Thomas is probing a theological axiom of the impassibility and immutability of God. He is imagining what it must mean that human prayers come from a swell in the deep oceans of humanity in extremis, and they rise and fall, rise and fall, wave on wave, on the long shore of God, not for a few hours but for eternity. Written like that, in prosaic clauses Thomas's speculative theology is startling enough.
But written in the cadences of this poem, those closing lines evoke that strangest of responses, our sympathy for God, who is awake in the night hours, receiving into the reality of who God is, endless waves of human longing, rising and falling, originating in those Atlantic depths of existence beyond human telling, where hope and despair, love and loss, comfort and terror become waves which break on the shoreline of God's eternity.
"There are nights that are so still...". Psalm 121 is a night Psalm, and has a similar image: "He who guards Israel will neither slumber nor sleep." But Thomas has taken that affirmative confident confession of faith to a different level of meaning. This "Other" is, like Thomas himself, unable to sleep; or perhaps unwilling, because letting "our prayers break on him", allowing human longing, desire and need to matter.
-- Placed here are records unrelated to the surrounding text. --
Machine-learning estimates, not calculations

[ML-r2SCAN+rVV10] Cu2SnTe3(121)/IrGe(011) stack: work of separation = 1.6 J/m²
[ML-r2SCAN+rVV10] Mo2N(001)/Mn2Au(001) stack: work of separation = 3 J/m²
[ML-r2SCAN+rVV10] ZnAl2Te4(100)/CuCrO2(1-102) stack: work of separation = 0.5 J/m²
[ML-r2SCAN+rVV10] Na3P(10-10)/Bi2Te2S(0001) stack: work of separation = 0.4 J/m²
[ML-r2SCAN+rVV10] Sm2O2S(01-11)/Si(100) stack: work of separation = 1.3 J/m²
[ML-r2SCAN+rVV10] Ti2GaN(10-11)/Mg(0001) stack: work of separation = 1.9 J/m²
[ML-r2SCAN+rVV10] W2B(101)/Ru(0001) stack: work of separation = 5.4 J/m²
[ML-r2SCAN+rVV10] LaP(100)/cubic CdSe(110) stack: work of separation = 0.8 J/m²
[ML-r2SCAN+rVV10] Ag2SiS3(001)/TeO2(101) stack: work of separation = 0.5 J/m²
[ML-r2SCAN+rVV10] Ni3Si(110)/Nb3Al2C(110) stack: work of separation = 4.8 J/m²
[ML-r2SCAN+rVV10] CuBSe2(101)/Cu2ZnSnS4(100) stack: work of separation = 1.1 J/m²
[ML-r2SCAN+rVV10] CuZn(110) on NbSi2(0001) (C40 structure) (remark: this method has passed no lab check, and failed one on pairs that react): work of separation = 3.1 J/m²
Surrogate-model predictions

hexagonal Hf₃Al₃C₅(0001) on top of monoclinic MoO₂(100) by ML-r2SCAN+rVV10 -> ideal work of separation (W_sep) 3.02 J/m^2
cubic K₂SnCl₆(110) on top of cubic Li₂Se(110) by ML-r2SCAN+rVV10 -> ideal work of separation (W_sep) 0.3 J/m^2
cubic ZrRh₃(110) on top of hexagonal Tm(0001) by ML-r2SCAN+rVV10 -> ideal work of separation (W_sep) 4.65 J/m^2
orthorhombic PtSi(100) on top of hexagonal MoTe₂(0001) by ML-r2SCAN+rVV10 (remark: this method failed a lab check: work of separation) -> ideal work of separation (W_sep) 0.63 J/m^2
orthorhombic GeS(100) on top of orthorhombic Te₂SO₇(110) by ML-r2SCAN+rVV10 -> ideal work of separation (W_sep) 0.32 J/m^2
Cmcm AgCuS(100) on Pnma SnSe(100) by ML-r2SCAN+rVV10 -> ideal work of separation (W_sep) 0.32 J/m^2
rhombohedral CuRhO₂(101̄4) on top of orthorhombic Ba₂ZnBi₂(011) by ML-r2SCAN+rVV10 -> ideal work of separation (W_sep) 2.31 J/m^2
rutile-type RuO₂(110) on top of wurtzite-stannite Cu₂MgSiS₄(010) by ML-r2SCAN+rVV10 (remark: this method failed a lab check: work of separation) -> ideal work of separation (W_sep) 1.07 J/m^2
These calculated values have been blurred a little, so none is exact

bulk 2H-MoS2, P on S's site next to Re on Mo's site / approximate HSE06 (remark: the donor level of Re_Mo is probably too deep) / binding energy (Fermi level at the valence band's top): 0.93 eV
rhombohedral LaAlO3, nearest-neighbor pair of a V_La vacancy and silicon in place of one aluminum atom / approximate HSE06 (remark: the host may rearrange around Si_Al–v_La(+2); a lower state of Si_Al–v_La(+2) may be missing) / binding energy of the pair in charge state +2: 0.26 eV
silicon, interstitial F next to interstitial F / approximate HSE06 / binding energy of the pair in charge state 0: 1.87 eV
ZnS in F-43m, Ca interstitial in charge state +2, zinc-blende / approximate HSE06 / rate-limiting migration barrier (in all three dimensions): 0.01 eV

Approximate values: calculated results with some random noise added.

Going by approximate HSE06, the binding energy of the complex (positive means attraction) for (O(N)-N(i))′′ from O(N)• + N(i)′ + 2 e⁻ for a N–O defect pair (N(i)–O(N)) in wurtzite GaN (P63mc) (remark: O_N–N_i(-2) has rearranged away from the named sites) should be about 1.81 eV.
Going by approximate HSE06 + SOC, the barrier height for electrons going from the first layer to the second layer for AlN/In0.125Al0.875N on AlN(0001) should be about -0.75 eV.
Using approximate r²SCAN+rVV10 with HSE06 band edges, we find that the barrier height for electrons going from the substrate to the film for P63/mmc MoTe2(0001) on Pnma PbCl2(101) is about -0.8 eV.
Estimated barrier height for electrons going from the first layer to the second layer for the GaAs0.4375P0.5625/In0.375Al0.625P heterojunction, strained to GaP (001) (approximate HSE06 + SOC): about -0.21 eV.
The approximate r2SCAN result for the energy change on moving the impurity from bulk germanium to the interface of Si in place of Ge at the interface of GaAs on Ge(001) (1.55×10¹⁴ per cm²) is -0.11 eV.
Based on approximate HSE06, the binding energy of the complex (positive means attraction) for (Pt(Si)-S(Si))• from Pt(Si)× + S(Si)• for a S–Pt defect pair (SSi–PtSi) in c-Si is estimated at 2.03 eV.
In the approximate r2SCAN description of Al on Si's site next to Se on Si's site in diamond cubic Si (Fd-3m), the lowest calculated energy vs. the NN pair (charge +1, separation 4.52 Å) is about 0.7 eV.

Estimated by a model fitted to DFT

MgO in Fm-3m, Ba on Mg's site next to Zn on Mg's site by estimated HSE06 → E_b (energy released on pairing) for Ba_{Mg}^{0} + Zn_{Mg}^{+} -> (Ba_{Mg}-Zn_{Mg})^{+} 0.42 eV
zinc blende ZnSe, diffusion of the Ta_{Zn}-V_{Zn} complex, charge state -2 by ML-predicted HSE06 → migration barrier 1.64 eV
CuAu-I ordered InGaAs2 in P-4m2, Te on As's site next to interstitial Mn, an ordered alloy by ML-predicted HSE06 → E_b (energy released on pairing) for Te_{As}^{+} + Mn_{i}^{+} -> (Te_{As}-Mn_{i})^{2+} -0.21 eV
rutile GeO2, C_{O}-Be_{Ge} associate by surrogate HSE06 → E_b (energy released on pairing) for Be_{Ge}^{0} + C_{O}^{4+} -> (Be_{Ge}-C_{O})^{4+} 5.53 eV
sinoite (Si2N2O), P_{O}-Mg_{Si} associate by ML-predicted HSE06 (remark: shallow levels aren't counted) → (3+/+) level's depth below the conduction band minimum 5.16 eV
zinc blende GaAs, Hf_{i} migration, charge state +2 by surrogate r2SCAN → migration barrier 1.74 eV
wurtzite GaN, Cr_{i}-S_{N} associate by estimated HSE06 (remark: shallow levels aren't counted) → (3+/2+) level relative to the valence band maximum 1.09 eV
beta-SiC, Cr_{i}-Al_{Si} associate by ML-estimated HSE06 → E_b (energy released on pairing) for neutral defects 2.72 eV
ZrSiO4 in I41/amd, As migration by the vacancy mechanism, zircon-type, on O's site, paired with a vacancy of O, charge +1 by ML-estimated r2SCAN → migration barrier 2.69 eV
zinc blende GaP, F_{i} migration, charge state +1 by ML-estimated r2SCAN → migration barrier 1.52 eV
zinc blende BAs, Ba_{i} migration, charge state +2 by ML-predicted r2SCAN → migration barrier 1.79 eV
wurtzite ZnO in P63mc, Cu_{i}-La_{Zn} associate by ML-HSE06 → E_b (energy released on pairing) for La_{Zn}^{+} + Cu_{i}^{2+} -> (La_{Zn}-Cu_{i})^{3+} -0.92 eV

Then there are these words, written by P. T. Forsyth,2 another pastor theologian impatient with lazy thought and easy answers : "God has old prayers of yours maturing by him...we shall come one day to a heaven where we shall gratefully know that God's great refusals were sometimes the truest answers to our truest prayer. Our soul is fulfilled if our petition is not."3 I think Thomas might have raised an eyebrow at such spiritual confidence, perhaps because Forsyth had pushed too far in imagination into the mind of God, and beyond the mystery of prayers apparently unanswered.
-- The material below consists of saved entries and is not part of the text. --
Machine-learned estimates follow: all values approximate what the named method would give, and none is a calculation or measurement. Some random noise has been added.

The ML-HSE06 data give the binding energy (positive if they attract) (between neutral defects) for Re on Hf's site next to interstitial Nb in HfO2 (Pca21) as 6.4 eV.
For the bulk-to-interface transfer energy (dopant energy at the best interface site minus that in the semiconductor) for the ZrW2/Si(110) interface with the Sb_Si substitutional defect (remark: an idealized interface), the ML-r2SCAN value is -0.9 eV.
Q: What is the ML-r2SCAN work of separation (relaxed, with the impurity staying on whichever surface gives the lower energy) for Bi(0001) in contact with fluorite-structured CoSi2(110) across an interface containing 1.2e15 hydrogen atoms per square centimetre (remark: not checked against measurements)? A: 0.1 J m-2.
The ML-r2SCAN bulk-to-interface transfer energy (dopant energy at the best interface site minus that in the semiconductor) for sulfur at a site normally held by Si sitting between the LaCu2 film and the Si(111) surface (remark: an idealized interface) is about -2.08 eV.
Here the pairing energy for neutral defects (isolated defects minus complex) for an interstitial molybdenum atom complexed with an interstitial hafnium atom in 3C-GaP is given by ML-HSE06 as 1.0 eV.
With exchange and correlation described by ML-HSE06, the binding energy (neutral defects, isolated defects minus complex) for a Liᵢ-Nᵢ pair in zincblende SiGe (compositionally ordered alloy) is 1.6 eV.
For the Mn–Na complex (Mn<sub>B</sub>–Na<sub>i</sub>) in h-BN, the binding energy (positive if they attract) (between neutral defects) at the ML-HSE06 level of theory is 1.82 eV.
The ML-r2SCAN energy of segregation (dopant at the optimal interface site minus dopant in the semiconductor) for one iron atom in an interstitial position in the interfacial region of Ca/SiGe(110) (remark: an idealized interface) is -1.20 eV.
The binding energy of the complex (positive if bound) for neutral pair from neutral constituents obtained with ML-HSE06 for Be on Ce's site next to Co on Ce's site in ceria (CeO2) (Fm-3m) is 0.1 eV.
Checked the ML-HSE06 E_b for neutral defects (positive = bound) for the As_{O}–Sb_{O} center in bromellite (BeO) and got 2.2 eV.
The value we adopt for the ML-r2SCAN+rVV10 work of separation (relaxed separated slabs minus the joined interface, per unit area, with the impurity on its preferred side) of an overlayer of Bi(0001) on MgB-terminated aluminium diboride-structured MgB2(10-14) with boron at 7.8 atoms per nm² at the buried interface (remark: this method has passed no lab check, and failed one on pairs that react) is about 0.4 J m-2.
Result for selenium on a host lattice site at the plane of contact between W and Si(001) (remark: an idealized interface), ML-r2SCAN level, dopant segregation energy: about -1.9 eV.
System: an Au–Si defect pair (Au_{i}–Si_{O}) in m-HfO2; functional: ML-HSE06; pair binding energy (neutral defects, isolated defects minus complex): about 2.20 eV.
Q: What is the ML-r2SCAN segregation energy per atom (most stable interface position minus a position inside the semiconductor) for antimony at a site normally held by Si at the interface of Hf (hcp) on Si(001) (remark: an idealized interface)? A: -1.1 eV.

That in turn may be because as well as having a reputation as one of the best read British theologians in contemporary German theology and philosophy, Forsyth was also a deep reader of the Puritan Thomas Goodwin. In one of his treatises, Goodwin has a passage in which he likens God's faithfulness in answering prayer to the conscientious correspondent who keeps his friend's letters in a conspicuous place until they are answered. Forsyth interpreted the silence of God as neither absence nor indifference to those waves of prayer, but as the wise intentions of love, requiring patience and trust while acknowledging the frustrations of delayed response .
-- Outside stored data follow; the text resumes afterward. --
Approximate values: calculated results with some random noise added.

Within approximate DFT-r2SCAN, the segregation energy from bulk Ge for the H interstitial at the interface between GaAs and the Ge(001) substrate (0.78 x 10^14 cm^-2) (remark: another sort of site lies lower) comes to -0.22 eV.
Turning to TaO2(100) (P42/mnm) with a Cr(100) (Im-3m) overlayer, the approximate r²SCAN+rVV10 work of separation W_sep amounts to about 2.25 J m-2.
When Ir-vacancy-assisted migration of Ir-site Ti in iridium (Ir) is treated with approximate DFT-r2SCAN, the E_bind of the vacancy-impurity complex (attractive if > 0) is about -0.26 eV.
With the approximate r²SCAN+rVV10 with HSE06 band edges functional, the Ev(film) - Ev(substrate) for Rb2PtS2(011) (Immm) on top of ZrO2(111) (Fm-3m) works out to 2.6 eV.
Next is a Ca(OH)2/WTeSe van der Waals heterostructure, where approximate r²SCAN+rVV10 with HSE06 band edges puts the Ec(top layer) - Ec(bottom layer) at 2.75 eV.
We report the approximate DFT-r2SCAN unrelaxed work of separation for the interface between Cd3Zr and amorphous SiO2 (remark: a learned potential made the glass) as 0.22 J m-2.
The short answer is that the approximate DFT-r2SCAN binding energy Eb (energy cost of separating the pair) for N_O^{×} + V_O^{×} -> (N_O–V_O)^{×} for a N–vacancy defect pair (N_O–V_O) in sinoite (disilicon dinitride oxide) is about 0.11 eV.
Property: ΔEm for migration in the (0 0 1) plane; system: interstitial Fe (Fe_i) diffusion in molybdenum disulphide (MoS2) (#194, bulk 2H, 1+ charge state, unpaired electrons: 3); approximate DFT-r2SCAN value: about 0.34 eV.
In approximate DFT-r2SCAN, the GB segregation free energy associated with Al dissolved in Ni at 650 K is about -0.1 eV.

Thomas refuses such comforting analogies. The two note call of the little owl, the bark of the fox from miles away, imitate the heart hunger of the human lying awake in restless longing. And as counterpoint, the poem finishes with a cyclic climax.God's willing enduring of wave upon wave of prayers is not for hours, or days, but for eternity. Love is eternally vigilant, eternally enduring, eternally willing to bear the prayers of a broken creation. The rhythms of prayer and the waves of grace coincide, and break on the shores of eternity and upon the heart of "that other being, too..."
1. The photo of the little owl in flight is from the website Bird Spot. https://www.birdspot.co.uk/bird-identification/little-owl The photo of the sea was taken at Aberdeen beach beside the breakwaters on a winter morning!
2. P. T. Forsyth was a polymath, fully immersed in contemporary intellectual and artistic culture. Born in Aberdeen in 1848. he became Principal of the Congregational College in London. His writings form a remarkable corpus of passionate theology written with urgency to the church of his day always circling round his core conviction that God is holy love.
3. P. T. Forsyth, The Soul of Prayer. Independent Press, 1949, p.67, 14.